Things were not much more promising with 1 user tests:
For a 1 user 1 record lookup test, the slope of memory usage is not as steep as in the 40 records or 50 records look up tests. These are 15 minutes tests.
Why is the database using up so much memory? There were no slow queries, as the queries used in these lookup operations utilized indexes. The only plausible is that perhaps the count_estimate() calls used up and held up memories because its logic is fairly complex and might be resource intensive: https://github.com/folio-org/raml-module-builder#estimated-totalrecords
Discussions
Concatenating UUIDs seemed like a good idea, up to a point. It certainly returns results a faster due to less trips to mod-inventory-storage, less trips to mod-authtoken, and less calls to SELECT count_estimate(). However, the storage module works much harder to deserialize all the records coming back, and the database uses up memory at a much faster rate and could result in a DB crash minutes into the test run if looking up more than 20 records at once. The amount of load also causes issues. If only one user creating loads (by concatenating UUDIs) then the database could handle it fairly easily, but if there were multiple users generating the same load then database errors would likely be generated. Likewise the more records being concatenated result in the more system resources being consumed, no matter the number of users. Therefore, it's up to the app developer to decide whether or not concatenating UUIDs in lookups make sense while taking into considerations the expected total number of records to look up (which equates to the time running these queries) and the number of concurrent users. This approach does not apply to a use case that has many concurrent users, for example, but may be applicable to background tasks.

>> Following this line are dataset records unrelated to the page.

Calculated properties

compound	symmetry	functional	magnetic moment per atom [μB/atom]
rock-salt CsBr	-	r2SCAN	0.00
cubic SnS	P2₁3, #198	r2SCAN	0.00
LaScAg2	Fm-3m	PBE	0.00
BiB3O6	P3c1	r2SCAN	0.00
tetragonal BaCaSb	I4/mmm, #139	PBE	0.00
orthorhombic LaYAl₂O₆	Pmn2₁, #31	r2SCAN	0.00
Cs2Pt3AgTl4	P6/mmm	r2SCAN	0.00
tetragonal Sc₃Zr	I4/mmm, #139	PBE	0.00
orthorhombic Sr₄AsCl₅	Immm, #71	r2SCAN+rVV10	0.00
orthorhombic Pt₅In₁₂	Cmmm, #65	PBE	0.00
CsCu3Au6	Cmmm	PBE	0.00
monoclinic CsCuH₂S₂	P2₁/c, #14	r2SCAN+rVV10	0.00
trigonal Eu₂O₂S	P3̄m1, #164	r2SCAN	2.40
monoclinic BaGeCl₄	P2₁, #4	vdW-DF-cx	0.00
monoclinic NiSn₁₇OSe₃₅	Cm, #8	r2SCAN+rVV10	0.00
hexagonal KW₄P₅	P6₃/mmc, #194	PBE	0.00
La6O8(O2)	Cm	r2SCAN	0.00
tetragonal BeB₂O₄	I4̄2d, #122	r2SCAN	0.00
orthorhombic La₂Al₃Ge₄	Cmce, #64	r2SCAN	0.00
InTaS2	P-6m2	r2SCAN	0.00
hexagonal LiRh	P6̄m2, #187	PBE	0.00
cubic La₃ThON₃	Pm3̄m, #221	r2SCAN	0.00
PbZnTeO6	P312	r2SCAN+rVV10	0.00
hexagonal Sr₃GeO₅	P6₃mc, #186	r2SCAN	0.00
hexagonal HgTiN₂	P6₃/mmc, #194	r2SCAN	0.00
ScHfSb	Cmcm	r2SCAN+rVV10	0.00
orthorhombic SrPdSb	Pnma, #62	r2SCAN+rVV10	0.00
cubic OsAl₁₂	Im3̄, #204	r2SCAN	0.00
monoclinic La₄Gd₂O₉	C2/m, #12	r2SCAN	0.00
orthorhombic VCr₂B₄	Immm, #71	r2SCAN	0.00
CaPt	Pm-3m	r2SCAN+rVV10	0.00
MgCu2-type YPt₂	-	PBE	0.00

Another factor to consider is in the near future, improvements made in caching Okapi tokens will naturally eliminate the need to go to mod-authtoken on every API call to get the same type of resource (
). Additionally, there might be an improvement in the way to lookup a one-record result that'd not execute SELECT count_estimate() in the database, thus it may not be as taxing on the database's memory ( ). If these improvements were made in the near future, concatenating UUIDs may not gain as much benefit.